▸ Exercise passage
No, got back but had to go and do some work. Drove to the other side of town, reversed into a parking space, drove back again. Reversed into the drive and it's behaving itself now. After blowing 3 20A fuses in the space of driving it 20 feet backwards, I've now driven almost as far backwards as forwards and everything is fine. Which is a worry as I've no idea what caused it, haven't found anything amiss that could have caused it so have no way of knowing if it is suddenly going to start doing it again. Good job I bought a big box of fuses last time I ordered some stuff from Auto Electric Supplies......
I used to use those, or the 4 wire version anyway, but found they only last about 9 months if you get a good one. The problem with a standalone is that if there is a bit of resistance anywhere, the voltage will be slightly low (as mine was) so the controller will be setting the mixture to aim for 0.5V average. If you're losing 0.1V, ideally it wants to aim for 0.45V so will be setting the mixture permanently slightly rich.
Anyway, got to go to the other side of town now, so I'll see how it behaves itself.......
Had a quick look at the lambda sensor wiring and it's nowhere near the propshaft all neatly clipped away as it should be. Disconnected the lambda sensor wire to the LPG system. Locked the LPG stepper at the default so it would run on LPG but in open loop. So all I've changed is disconnected the one wire. Reversed out of the driveway and fuse didn't blow. Reversed up and down my lane (about 100m) a few times and the fuse didn't blow. Reconnected the lambda sensor wire but this time put a 1k resistor inline (working on the principle that it's only sniffing off the voltage so it wont alter the reading) and removed the default lock so I was running closed loop on LPG again. Tried more reversing up and down the lane, fuse still didn't blow. Went for my dental appointment, parallel parked and the fuse didn't blow.
Tonight I'm going to try measuring the current drawn on the fuse 26 circuit, although all of my 3 meters only read up to 10A, so I'll use the cheapo Maplin one just in case and put a 20A fuse in line. I'll also try tapping off the other lambda sensor as the one I'm currently connected to (RH bank) takes at least a minutes running before it starts to give an output. It'll probably be the same as they were both new when I put the rebuilt engine in a year and a half (and 30,000 miles) ago but it's worth a try.
Didn't try it on petrol as it runs like a dog and throws the fuel trims out by miles. At least one, if not two, of the petrol injectors are clogged so the air that doesn't get mixed with any petrol tells the lambda sensors that it's running very lean. That makes the trims go fully rich and it really does run rough as it's nearly drowning on petrol. I know exactly how they got clogged and have been meaning to sort it out for ages but as all it ever does is start on petrol and immediately change over to LPG, it's one of those jobs that is about as far down the list of things to do as it can get (it comes below renewing the headlining even) I'll get around to it one day. Probably around August when I'm about to set off on a 3,000 mile road trip around Europe.

▸ Work to be completed
According to the forum posts on the fuse and lambda sensor trouble, what size of resistor was put inline when the lambda sensor wire was reconnected?

▸ The data
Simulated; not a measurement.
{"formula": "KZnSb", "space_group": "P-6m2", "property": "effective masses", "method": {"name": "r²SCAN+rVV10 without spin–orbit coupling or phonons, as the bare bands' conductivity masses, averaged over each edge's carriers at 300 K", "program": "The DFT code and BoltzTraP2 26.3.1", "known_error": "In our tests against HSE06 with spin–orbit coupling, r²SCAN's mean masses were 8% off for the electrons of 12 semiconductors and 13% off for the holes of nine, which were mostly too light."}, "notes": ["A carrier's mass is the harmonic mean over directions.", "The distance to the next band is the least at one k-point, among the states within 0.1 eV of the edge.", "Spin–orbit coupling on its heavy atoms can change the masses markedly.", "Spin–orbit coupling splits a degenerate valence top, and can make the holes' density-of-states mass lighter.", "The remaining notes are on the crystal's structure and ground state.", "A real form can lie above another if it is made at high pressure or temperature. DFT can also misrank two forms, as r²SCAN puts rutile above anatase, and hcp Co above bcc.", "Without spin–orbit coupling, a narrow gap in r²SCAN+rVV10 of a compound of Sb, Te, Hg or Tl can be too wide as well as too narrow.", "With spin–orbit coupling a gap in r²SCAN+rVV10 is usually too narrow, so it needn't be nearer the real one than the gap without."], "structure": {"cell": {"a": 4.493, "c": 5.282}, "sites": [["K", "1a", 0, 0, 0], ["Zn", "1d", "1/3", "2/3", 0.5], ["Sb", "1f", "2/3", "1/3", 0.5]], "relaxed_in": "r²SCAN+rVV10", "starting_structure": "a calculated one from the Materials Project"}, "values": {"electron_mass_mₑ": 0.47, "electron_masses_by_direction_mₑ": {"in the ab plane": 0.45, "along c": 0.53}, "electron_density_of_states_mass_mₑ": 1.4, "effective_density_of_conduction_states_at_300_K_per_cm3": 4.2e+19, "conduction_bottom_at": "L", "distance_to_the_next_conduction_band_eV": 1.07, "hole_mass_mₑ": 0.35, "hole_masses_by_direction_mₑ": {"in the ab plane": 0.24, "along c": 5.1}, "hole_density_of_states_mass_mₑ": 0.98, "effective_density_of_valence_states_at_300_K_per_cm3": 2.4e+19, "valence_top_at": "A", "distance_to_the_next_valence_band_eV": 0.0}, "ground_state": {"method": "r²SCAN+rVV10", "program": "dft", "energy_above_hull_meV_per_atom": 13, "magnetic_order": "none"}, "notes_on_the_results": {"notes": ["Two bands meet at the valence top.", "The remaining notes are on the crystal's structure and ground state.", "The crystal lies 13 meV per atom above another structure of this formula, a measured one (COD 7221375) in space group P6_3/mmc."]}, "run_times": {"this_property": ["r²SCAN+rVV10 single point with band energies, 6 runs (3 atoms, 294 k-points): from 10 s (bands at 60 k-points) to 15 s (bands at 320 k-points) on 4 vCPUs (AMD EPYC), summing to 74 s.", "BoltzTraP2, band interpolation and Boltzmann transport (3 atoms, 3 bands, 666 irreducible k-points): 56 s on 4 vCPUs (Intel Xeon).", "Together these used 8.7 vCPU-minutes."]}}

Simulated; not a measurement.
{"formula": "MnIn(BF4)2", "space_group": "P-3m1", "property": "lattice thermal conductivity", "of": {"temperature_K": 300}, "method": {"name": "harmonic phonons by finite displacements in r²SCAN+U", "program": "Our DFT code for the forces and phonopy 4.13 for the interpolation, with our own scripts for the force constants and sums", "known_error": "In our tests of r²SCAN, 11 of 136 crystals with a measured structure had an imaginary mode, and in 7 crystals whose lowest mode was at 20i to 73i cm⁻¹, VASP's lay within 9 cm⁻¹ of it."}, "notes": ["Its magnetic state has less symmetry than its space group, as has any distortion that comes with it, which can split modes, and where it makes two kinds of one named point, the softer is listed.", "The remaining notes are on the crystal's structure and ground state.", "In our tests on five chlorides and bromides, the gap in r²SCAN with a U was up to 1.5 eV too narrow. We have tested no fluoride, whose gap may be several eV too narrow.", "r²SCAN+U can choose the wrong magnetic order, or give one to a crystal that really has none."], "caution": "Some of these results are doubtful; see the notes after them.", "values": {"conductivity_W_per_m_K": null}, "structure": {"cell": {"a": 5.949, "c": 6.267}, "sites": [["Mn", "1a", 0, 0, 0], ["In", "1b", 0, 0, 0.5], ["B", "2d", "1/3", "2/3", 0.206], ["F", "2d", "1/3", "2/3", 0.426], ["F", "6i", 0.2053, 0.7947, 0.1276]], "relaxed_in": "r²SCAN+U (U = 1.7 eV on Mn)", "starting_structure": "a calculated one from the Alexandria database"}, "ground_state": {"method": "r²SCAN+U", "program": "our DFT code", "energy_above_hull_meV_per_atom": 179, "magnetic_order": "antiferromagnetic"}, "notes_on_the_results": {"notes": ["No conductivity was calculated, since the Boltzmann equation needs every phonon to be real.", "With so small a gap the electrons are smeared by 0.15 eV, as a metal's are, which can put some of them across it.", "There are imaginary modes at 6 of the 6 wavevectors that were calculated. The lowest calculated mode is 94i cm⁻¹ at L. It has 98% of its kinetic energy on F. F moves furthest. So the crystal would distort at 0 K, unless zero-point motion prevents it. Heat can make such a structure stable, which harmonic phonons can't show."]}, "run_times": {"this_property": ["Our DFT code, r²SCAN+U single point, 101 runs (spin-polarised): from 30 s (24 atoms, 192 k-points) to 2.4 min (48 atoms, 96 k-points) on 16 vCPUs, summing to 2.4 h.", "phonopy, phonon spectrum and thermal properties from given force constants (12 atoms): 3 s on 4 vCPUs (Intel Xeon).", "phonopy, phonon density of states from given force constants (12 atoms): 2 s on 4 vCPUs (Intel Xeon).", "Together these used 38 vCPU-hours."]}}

▸ Reply
A 1k resistor.